▸ **WORK ORDER**
Using the entries below, write out the line with "DFT-HSE06 predicts that orthorhombic InAl2BiSb2", the line with "DFT-HSE06 gives Ag6Sn3Ge3Si4P12", and every line in between, exactly as each is written.
** Opening RECORDS SUPPLIED block **
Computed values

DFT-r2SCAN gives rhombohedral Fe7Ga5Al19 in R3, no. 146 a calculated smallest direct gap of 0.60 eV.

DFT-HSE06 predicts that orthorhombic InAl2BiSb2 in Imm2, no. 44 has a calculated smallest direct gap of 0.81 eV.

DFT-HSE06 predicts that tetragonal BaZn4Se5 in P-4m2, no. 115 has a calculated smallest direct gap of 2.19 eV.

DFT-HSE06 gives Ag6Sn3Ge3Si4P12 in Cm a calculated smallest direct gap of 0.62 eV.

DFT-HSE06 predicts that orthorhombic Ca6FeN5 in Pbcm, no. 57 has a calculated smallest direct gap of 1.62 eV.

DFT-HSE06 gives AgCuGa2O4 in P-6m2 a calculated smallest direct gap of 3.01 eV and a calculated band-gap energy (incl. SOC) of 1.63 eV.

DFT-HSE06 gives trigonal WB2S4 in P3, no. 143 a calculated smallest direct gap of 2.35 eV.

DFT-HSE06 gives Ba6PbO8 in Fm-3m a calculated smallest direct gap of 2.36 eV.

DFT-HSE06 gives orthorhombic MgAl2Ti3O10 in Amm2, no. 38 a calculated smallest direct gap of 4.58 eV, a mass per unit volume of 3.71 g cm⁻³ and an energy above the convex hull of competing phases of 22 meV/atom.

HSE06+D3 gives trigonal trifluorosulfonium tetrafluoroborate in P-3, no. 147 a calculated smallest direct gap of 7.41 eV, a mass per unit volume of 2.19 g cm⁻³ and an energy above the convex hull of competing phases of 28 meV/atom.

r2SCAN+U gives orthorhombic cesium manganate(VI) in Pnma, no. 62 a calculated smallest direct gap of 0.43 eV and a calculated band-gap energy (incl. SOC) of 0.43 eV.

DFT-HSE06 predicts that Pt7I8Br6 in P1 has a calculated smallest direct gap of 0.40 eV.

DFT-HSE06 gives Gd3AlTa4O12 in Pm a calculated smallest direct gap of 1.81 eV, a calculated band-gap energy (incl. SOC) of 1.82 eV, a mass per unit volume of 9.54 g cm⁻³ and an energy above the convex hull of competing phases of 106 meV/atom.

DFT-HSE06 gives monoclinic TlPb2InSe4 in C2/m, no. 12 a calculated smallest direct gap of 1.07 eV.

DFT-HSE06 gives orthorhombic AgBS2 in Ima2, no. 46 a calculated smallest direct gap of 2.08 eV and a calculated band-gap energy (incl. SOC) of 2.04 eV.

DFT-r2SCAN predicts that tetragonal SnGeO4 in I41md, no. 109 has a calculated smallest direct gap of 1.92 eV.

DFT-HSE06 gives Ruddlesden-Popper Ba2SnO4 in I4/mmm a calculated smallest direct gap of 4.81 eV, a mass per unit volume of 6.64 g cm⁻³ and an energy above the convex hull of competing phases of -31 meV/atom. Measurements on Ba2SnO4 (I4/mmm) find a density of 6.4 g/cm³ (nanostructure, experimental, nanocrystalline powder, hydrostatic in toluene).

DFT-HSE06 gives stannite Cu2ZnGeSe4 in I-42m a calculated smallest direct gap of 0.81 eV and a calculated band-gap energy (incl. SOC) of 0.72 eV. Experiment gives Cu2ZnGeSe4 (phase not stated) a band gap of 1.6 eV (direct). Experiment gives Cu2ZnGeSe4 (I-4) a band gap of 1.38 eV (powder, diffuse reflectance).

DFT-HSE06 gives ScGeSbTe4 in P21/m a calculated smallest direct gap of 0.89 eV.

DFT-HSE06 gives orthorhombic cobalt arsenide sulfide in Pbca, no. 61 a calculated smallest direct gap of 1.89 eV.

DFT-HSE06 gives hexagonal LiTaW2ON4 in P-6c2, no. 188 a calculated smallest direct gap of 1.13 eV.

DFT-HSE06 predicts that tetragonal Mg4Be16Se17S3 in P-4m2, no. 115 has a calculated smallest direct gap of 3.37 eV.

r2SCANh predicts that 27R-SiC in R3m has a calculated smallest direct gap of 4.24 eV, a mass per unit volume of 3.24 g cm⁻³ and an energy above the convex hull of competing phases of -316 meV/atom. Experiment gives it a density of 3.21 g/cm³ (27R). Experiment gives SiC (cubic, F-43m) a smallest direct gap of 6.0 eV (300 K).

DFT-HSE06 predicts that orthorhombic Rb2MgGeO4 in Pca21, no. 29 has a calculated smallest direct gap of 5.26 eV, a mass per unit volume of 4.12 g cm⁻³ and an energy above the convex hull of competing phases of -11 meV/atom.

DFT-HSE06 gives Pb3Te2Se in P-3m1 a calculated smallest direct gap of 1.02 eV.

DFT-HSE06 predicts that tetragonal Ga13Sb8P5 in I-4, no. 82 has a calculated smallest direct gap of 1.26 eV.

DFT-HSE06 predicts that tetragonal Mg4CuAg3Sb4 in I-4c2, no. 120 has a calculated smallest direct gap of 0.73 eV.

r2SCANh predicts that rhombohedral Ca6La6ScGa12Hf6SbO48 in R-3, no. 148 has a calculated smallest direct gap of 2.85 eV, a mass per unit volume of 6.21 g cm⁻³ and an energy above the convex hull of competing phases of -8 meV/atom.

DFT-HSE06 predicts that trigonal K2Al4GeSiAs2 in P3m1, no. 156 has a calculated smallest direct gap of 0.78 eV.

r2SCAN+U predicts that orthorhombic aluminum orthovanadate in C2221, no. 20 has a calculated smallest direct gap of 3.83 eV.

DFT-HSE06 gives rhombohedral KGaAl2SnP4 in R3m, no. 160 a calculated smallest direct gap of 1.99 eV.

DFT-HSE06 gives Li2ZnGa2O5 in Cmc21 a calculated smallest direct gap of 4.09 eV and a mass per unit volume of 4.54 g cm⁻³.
** Closing RECORDS SUPPLIED block **
▸ **RESPONSE TO THE EXERCISE**
DFT-HSE06 predicts that orthorhombic InAl2BiSb2 in Imm2, no. 44 has a calculated smallest direct gap of 0.81 eV.

DFT-HSE06 predicts that tetragonal BaZn4Se5 in P-4m2, no. 115 has a calculated smallest direct gap of 2.19 eV.

DFT-HSE06 gives Ag6Sn3Ge3Si4P12 in Cm a calculated smallest direct gap of 0.62 eV.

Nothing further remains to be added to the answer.